Yet, we cannot rest on our laurel by putting Gandhi in the same class as a corporation president. Mahadev Desai argued that for Gandhi, the innermost secret was not merely passion, but the passion with a divine focus. Where the executive’s passion is for his organization, Gandhi’s was for the “absolute” or for the God or the Truth, whichever word one may prefer.

Gandhi taught Indians to be patriotic and self-reliant. He taught the importance of everyday concerns as well as high politics. He taught brotherhood and no class distinction. He taught that Indians must stand on their own feet and supply their own needs. That they must hate nobody, not even the British, and be brave and straightforward, and grasp that their only enemy was fear.

Today when we evaluate Gandhi, we cannot forget his social impact. His social impact has been tremendous. The improvement in the status of women is among his most striking legacies. Dalits are better off as they got reservations in electoral seats and after independence, the reservation was extended to appointments in bureaucracy also.

Gandhi’s writings on women are voluminous. Its gist, as found in Constructive Program, is this: ‘customs and law’ for centuries had kept Indian women ‘somewhat’ as slaves of men. A ‘revolution’ or ‘radical alternative’ is needed so that they can enjoy gender equality in all fields of life.

In pre-independent India, Gandhi opened the door for them to the field of politics. However, in independent India, the door to the economic field remains more or less shut – not for want of modern law but because of the force of ancient customs like dowry.

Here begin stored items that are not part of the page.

SCF converged after 74 iterations
Magnetization: 0.0005 μB (441.0002 up, 440.9998 down)
Absolute magnetization: 0.0008 μB (∫|ρ↑−ρ↓|, with the PAW one-centre terms)
E sigma→0 (E₀):  -474611.868332 eV

Our DFT code, spin-polarised r²SCAN, polymorph S3, seeded moments: opposed 1 (some lines and columns)
Crystal: 48 atoms, lattice volume = 1780.815 Å³
Starting moments: Σ|m| = 30 μB on 30 of 48 sites
SCF iter   1: F=-446857.105658 eV  dr2=3.01e4  M=-0.615 μB ∫|m|=15.992 μB
SCF iter   2: F=-474194.807140 eV  dr2=5.34e2  M=-0.956 μB ∫|m|=12.341 μB
SCF iter  25: F=-474611.905939 eV  dr2=3.87e-2  M=-0.014 μB ∫|m|=0.065 μB
SCF iter  48: F=-474611.942509 eV  dr2=3.55e-7  M=-0.000 μB ∫|m|=0.001 μB
SCF converged after 48 iterations
Magnetization: -0.0004 μB (440.9998 up, 441.0002 down)
Absolute magnetization: 0.0008 μB (∫|ρ↑−ρ↓|, with the PAW one-centre terms)
E sigma→0 (E₀):  -474611.868331 eV

Our DFT code, spin-polarised r²SCAN, polymorph S3, seeded moments: opposed 2 (some lines and columns)
Crystal: 48 atoms, lattice volume = 1780.815 Å³
Starting moments: Σ|m| = 30 μB on 30 of 48 sites
SCF iter   1: F=-446836.607637 eV  dr2=3.01e4  M=-0.204 μB ∫|m|=16.251 μB
SCF iter   2: F=-474198.385335 eV  dr2=5.30e2  M=-0.295 μB ∫|m|=13.259 μB
SCF iter  33: F=-474611.940479 eV  dr2=2.15e-3  M=0.004 μB ∫|m|=0.039 μB
SCF iter  64: F=-474611.942509 eV  dr2=1.07e-7  M=0.000 μB ∫|m|=0.001 μB
SCF converged after 64 iterations
Magnetization: 0.0001 μB (441.0001 up, 440.9999 down)
Absolute magnetization: 0.0008 μB (∫|ρ↑−ρ↓|, with the PAW one-centre terms)
E sigma→0 (E₀):  -474611.868332 eV

Fixed total moments in r²SCAN, polymorph S3
M (μB a cell)  E (eV)         above M = 0 (meV a cell)
1.2            -474611.85939  8.95
2.4            -474611.82455  43.78
4.8            -474611.57756  290.78
9.6            -474610.61951  1248.82
19.2           -474606.31479  5553.54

This social evil was prohibited by a series of laws in 1961, 1984, and 1986, but they were poorly enforced, if at all. Gandhi’s political legacy survives in independent India primarily in the form of resistance politics – politics organized by nonviolent organizations to address specific political issues.

Gandhians who led such movements, from Vinoba Bhave (1895 –1982) to Baba Amte (1914–2008) have become well known not only in India but also internationally. The same is true of the Chipko Andolan, a resistance movement started in the 1970s, to protest against the forest policy of the Uttar Pradesh government. Here, too, women leader Vandana Shiva had played, and still play, a major role in mobilizing public interest in the environment.

Gandhi’s role in the national movement was not simply to make India free by organizing people but it had a larger impact on the people of India. Writer and historian Susanne Rudolph answered the question of “whether Gandhi did or did not speed Britain’s exit from India” is a “distraction” that overlooks the main point about the way that the movement managed to translate ideas like “Swaraj” and “Satyagraha” into action: “Gandhi’s leadership, regardless of its objective success or failure, had important subjective consequences, repairing wounds in self-esteem, inflicted by generations of imperial subjection, restoring courage and potency, recruiting and mobilizing new constituencies and leaders, helping India to acquire national coherence.”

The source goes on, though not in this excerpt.